> Task to carry out
For this listing, the lines between the one holding "PBEsol & doubtful" and the one holding "GdYO2 [No. 160]", inclusive, must be set down exactly.
#####
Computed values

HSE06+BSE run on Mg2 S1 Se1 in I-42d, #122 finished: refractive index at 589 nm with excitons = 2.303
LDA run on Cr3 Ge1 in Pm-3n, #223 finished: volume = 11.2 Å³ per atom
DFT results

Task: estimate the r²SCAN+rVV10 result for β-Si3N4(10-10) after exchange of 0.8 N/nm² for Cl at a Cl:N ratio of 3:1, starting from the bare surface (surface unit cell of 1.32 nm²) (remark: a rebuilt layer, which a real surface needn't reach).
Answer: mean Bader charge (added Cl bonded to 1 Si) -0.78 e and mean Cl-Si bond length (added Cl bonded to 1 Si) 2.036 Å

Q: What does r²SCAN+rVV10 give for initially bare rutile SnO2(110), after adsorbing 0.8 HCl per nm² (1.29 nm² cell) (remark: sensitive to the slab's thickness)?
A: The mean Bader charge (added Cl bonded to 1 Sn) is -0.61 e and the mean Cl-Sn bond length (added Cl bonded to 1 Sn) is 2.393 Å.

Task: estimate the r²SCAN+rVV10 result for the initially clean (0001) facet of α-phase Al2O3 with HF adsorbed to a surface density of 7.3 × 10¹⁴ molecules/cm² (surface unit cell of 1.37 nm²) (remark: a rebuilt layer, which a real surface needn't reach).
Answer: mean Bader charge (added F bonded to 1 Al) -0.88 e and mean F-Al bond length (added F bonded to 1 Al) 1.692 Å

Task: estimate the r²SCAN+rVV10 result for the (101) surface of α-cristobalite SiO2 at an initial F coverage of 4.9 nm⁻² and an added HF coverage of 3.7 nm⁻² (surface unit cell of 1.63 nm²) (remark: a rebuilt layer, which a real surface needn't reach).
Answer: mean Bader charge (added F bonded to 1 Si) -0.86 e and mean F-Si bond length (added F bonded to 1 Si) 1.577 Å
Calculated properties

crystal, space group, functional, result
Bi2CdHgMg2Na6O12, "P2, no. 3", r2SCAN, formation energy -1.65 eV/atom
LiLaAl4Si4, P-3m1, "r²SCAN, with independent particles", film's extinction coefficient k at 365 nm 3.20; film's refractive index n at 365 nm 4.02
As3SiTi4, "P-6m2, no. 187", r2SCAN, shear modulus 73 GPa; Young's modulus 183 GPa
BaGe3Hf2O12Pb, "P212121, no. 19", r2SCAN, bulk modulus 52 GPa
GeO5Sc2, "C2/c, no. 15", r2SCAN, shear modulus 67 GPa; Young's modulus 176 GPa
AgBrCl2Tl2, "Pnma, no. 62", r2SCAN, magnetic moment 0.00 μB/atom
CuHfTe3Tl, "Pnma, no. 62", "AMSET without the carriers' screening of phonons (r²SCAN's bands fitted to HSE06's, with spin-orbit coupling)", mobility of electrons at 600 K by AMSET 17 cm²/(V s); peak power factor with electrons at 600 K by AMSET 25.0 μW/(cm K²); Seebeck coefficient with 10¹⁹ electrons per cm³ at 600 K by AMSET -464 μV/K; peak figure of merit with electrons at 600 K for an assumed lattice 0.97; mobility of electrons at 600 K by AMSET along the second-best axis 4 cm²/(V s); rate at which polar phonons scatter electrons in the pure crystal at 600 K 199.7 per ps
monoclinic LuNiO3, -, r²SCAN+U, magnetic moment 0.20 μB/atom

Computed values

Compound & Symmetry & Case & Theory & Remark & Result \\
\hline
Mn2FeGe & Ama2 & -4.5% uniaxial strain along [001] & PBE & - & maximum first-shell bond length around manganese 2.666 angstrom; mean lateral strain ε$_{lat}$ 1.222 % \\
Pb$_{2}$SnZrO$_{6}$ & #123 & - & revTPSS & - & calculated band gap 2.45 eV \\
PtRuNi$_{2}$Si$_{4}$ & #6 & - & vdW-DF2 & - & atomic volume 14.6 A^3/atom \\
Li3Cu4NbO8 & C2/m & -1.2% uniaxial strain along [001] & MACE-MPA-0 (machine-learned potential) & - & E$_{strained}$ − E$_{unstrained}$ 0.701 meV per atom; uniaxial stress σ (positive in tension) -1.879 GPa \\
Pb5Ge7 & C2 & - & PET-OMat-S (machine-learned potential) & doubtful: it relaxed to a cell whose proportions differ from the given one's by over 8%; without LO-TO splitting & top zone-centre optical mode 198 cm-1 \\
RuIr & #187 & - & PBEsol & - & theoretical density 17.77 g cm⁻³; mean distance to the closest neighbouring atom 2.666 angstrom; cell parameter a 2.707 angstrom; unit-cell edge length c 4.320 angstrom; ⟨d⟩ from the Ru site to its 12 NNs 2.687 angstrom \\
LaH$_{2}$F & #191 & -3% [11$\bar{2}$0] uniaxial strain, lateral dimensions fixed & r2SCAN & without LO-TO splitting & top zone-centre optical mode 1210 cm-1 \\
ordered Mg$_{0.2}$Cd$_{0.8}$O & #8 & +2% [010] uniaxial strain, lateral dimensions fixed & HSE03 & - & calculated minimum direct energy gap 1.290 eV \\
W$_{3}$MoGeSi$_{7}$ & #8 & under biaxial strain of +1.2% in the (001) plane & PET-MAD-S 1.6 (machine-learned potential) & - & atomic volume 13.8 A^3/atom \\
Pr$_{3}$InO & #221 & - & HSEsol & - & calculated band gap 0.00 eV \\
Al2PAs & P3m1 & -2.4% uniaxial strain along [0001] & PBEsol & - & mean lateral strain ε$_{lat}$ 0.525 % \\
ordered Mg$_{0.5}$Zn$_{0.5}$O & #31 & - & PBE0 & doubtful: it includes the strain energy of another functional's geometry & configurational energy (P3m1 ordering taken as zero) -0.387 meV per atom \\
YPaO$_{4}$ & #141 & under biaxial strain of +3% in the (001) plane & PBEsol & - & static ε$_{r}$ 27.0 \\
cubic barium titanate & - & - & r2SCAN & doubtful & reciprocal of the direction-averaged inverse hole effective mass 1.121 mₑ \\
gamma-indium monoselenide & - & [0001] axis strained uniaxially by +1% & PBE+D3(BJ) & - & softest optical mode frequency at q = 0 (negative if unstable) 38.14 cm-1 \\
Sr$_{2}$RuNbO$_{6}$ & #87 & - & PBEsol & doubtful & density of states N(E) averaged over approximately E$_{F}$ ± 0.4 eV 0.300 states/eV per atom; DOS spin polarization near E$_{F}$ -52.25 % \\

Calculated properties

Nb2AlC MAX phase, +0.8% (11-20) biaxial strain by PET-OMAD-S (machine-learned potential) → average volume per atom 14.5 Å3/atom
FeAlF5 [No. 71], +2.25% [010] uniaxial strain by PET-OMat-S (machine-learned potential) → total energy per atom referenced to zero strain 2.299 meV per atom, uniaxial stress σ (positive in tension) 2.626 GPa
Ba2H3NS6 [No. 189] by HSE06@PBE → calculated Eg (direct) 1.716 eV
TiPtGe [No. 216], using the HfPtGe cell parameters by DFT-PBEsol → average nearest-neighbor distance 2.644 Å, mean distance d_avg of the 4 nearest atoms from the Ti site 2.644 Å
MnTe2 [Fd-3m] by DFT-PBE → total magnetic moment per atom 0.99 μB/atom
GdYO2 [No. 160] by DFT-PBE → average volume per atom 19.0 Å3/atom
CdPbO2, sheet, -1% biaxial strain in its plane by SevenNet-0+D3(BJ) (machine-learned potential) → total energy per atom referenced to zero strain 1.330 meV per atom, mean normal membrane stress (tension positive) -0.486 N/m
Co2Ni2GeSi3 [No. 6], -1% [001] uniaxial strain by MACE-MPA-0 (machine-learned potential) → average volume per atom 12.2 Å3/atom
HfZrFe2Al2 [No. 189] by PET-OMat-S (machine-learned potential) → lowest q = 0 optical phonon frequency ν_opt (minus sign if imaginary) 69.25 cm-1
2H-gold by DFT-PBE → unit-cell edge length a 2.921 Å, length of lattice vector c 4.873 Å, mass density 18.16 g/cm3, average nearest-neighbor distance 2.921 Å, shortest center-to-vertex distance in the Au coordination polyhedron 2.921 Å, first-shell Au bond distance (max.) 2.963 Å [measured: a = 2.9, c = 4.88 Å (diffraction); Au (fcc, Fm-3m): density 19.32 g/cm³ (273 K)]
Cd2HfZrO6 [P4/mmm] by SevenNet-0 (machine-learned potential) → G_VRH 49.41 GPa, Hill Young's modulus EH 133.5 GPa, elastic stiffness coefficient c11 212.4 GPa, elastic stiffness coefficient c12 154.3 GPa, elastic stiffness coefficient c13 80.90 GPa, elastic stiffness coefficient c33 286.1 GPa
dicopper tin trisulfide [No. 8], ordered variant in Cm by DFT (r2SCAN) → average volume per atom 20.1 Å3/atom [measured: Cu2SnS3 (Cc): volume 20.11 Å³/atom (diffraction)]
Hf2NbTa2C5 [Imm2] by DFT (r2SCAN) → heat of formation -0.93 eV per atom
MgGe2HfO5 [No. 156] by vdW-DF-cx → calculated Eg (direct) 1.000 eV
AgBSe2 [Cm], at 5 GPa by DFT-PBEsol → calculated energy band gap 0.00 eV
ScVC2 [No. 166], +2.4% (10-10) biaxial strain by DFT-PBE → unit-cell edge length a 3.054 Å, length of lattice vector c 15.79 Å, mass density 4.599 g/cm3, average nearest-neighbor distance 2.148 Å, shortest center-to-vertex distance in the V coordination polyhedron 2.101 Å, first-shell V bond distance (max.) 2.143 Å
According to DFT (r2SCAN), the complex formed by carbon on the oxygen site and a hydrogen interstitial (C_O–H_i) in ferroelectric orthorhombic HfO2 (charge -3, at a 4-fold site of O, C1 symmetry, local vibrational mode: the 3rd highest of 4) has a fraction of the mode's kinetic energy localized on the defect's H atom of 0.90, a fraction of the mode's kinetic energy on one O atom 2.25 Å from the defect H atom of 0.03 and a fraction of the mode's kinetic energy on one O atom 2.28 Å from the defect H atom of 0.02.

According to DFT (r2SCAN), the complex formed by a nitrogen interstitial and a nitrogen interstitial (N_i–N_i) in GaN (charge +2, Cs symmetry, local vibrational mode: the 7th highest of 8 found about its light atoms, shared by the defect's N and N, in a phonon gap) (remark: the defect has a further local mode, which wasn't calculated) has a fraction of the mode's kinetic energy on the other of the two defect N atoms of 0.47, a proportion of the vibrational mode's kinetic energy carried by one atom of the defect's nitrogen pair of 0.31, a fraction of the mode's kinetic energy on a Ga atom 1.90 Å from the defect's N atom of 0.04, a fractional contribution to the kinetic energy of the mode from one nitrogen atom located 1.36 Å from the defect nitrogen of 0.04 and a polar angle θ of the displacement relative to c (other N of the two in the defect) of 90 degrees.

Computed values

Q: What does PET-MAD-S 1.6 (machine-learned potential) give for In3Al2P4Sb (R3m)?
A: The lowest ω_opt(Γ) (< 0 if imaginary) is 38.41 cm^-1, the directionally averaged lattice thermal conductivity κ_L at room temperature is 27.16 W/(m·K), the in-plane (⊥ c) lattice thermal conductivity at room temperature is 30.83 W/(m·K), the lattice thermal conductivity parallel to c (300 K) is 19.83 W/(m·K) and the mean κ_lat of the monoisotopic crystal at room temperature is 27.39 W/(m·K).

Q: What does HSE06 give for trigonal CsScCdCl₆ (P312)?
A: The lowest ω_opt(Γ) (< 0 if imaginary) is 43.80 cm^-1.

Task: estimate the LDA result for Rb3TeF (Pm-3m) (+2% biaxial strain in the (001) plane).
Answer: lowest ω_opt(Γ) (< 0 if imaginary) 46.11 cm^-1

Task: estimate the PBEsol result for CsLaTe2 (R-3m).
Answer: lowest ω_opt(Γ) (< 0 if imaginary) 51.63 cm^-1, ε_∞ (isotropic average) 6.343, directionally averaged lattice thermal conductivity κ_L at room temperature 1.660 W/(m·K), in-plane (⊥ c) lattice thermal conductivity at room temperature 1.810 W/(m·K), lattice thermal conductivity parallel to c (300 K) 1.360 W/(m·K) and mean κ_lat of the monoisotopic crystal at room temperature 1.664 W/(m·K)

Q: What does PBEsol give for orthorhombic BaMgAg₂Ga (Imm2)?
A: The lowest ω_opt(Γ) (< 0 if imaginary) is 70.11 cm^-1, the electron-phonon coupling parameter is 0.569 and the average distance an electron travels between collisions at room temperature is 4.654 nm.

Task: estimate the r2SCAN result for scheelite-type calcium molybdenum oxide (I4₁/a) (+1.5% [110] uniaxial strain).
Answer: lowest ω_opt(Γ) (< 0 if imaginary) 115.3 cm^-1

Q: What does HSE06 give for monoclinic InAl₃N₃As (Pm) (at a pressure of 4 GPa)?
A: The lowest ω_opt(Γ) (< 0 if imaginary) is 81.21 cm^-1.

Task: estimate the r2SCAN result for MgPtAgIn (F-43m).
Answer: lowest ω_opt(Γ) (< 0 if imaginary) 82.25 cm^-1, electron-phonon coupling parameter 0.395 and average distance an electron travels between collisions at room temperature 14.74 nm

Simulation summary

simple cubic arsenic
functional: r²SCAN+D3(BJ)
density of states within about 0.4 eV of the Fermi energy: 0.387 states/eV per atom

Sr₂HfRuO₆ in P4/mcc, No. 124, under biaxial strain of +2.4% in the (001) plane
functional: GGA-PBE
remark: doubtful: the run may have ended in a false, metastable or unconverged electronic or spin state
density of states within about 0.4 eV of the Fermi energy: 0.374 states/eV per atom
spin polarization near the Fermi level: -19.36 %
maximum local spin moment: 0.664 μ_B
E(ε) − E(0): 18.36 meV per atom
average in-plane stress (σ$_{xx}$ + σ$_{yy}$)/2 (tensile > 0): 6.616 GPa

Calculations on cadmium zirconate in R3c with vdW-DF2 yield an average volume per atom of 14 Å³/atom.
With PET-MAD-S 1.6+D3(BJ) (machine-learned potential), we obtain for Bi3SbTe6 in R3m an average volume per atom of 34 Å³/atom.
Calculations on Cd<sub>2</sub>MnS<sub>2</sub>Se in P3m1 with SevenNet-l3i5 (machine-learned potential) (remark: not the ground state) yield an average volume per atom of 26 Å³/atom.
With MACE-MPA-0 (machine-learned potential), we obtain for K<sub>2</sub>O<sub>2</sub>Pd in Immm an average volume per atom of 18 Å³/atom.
#####
> Answer
Sr$_{2}$RuNbO$_{6}$ & #87 & - & PBEsol & doubtful & density of states N(E) averaged over approximately E$_{F}$ ± 0.4 eV 0.300 states/eV per atom; DOS spin polarization near E$_{F}$ -52.25 % \\

Calculated properties

Nb2AlC MAX phase, +0.8% (11-20) biaxial strain by PET-OMAD-S (machine-learned potential) → average volume per atom 14.5 Å3/atom
FeAlF5 [No. 71], +2.25% [010] uniaxial strain by PET-OMat-S (machine-learned potential) → total energy per atom referenced to zero strain 2.299 meV per atom, uniaxial stress σ (positive in tension) 2.626 GPa
Ba2H3NS6 [No. 189] by HSE06@PBE → calculated Eg (direct) 1.716 eV
TiPtGe [No. 216], using the HfPtGe cell parameters by DFT-PBEsol → average nearest-neighbor distance 2.644 Å, mean distance d_avg of the 4 nearest atoms from the Ti site 2.644 Å
MnTe2 [Fd-3m] by DFT-PBE → total magnetic moment per atom 0.99 μB/atom
GdYO2 [No. 160] by DFT-PBE → average volume per atom 19.0 Å3/atom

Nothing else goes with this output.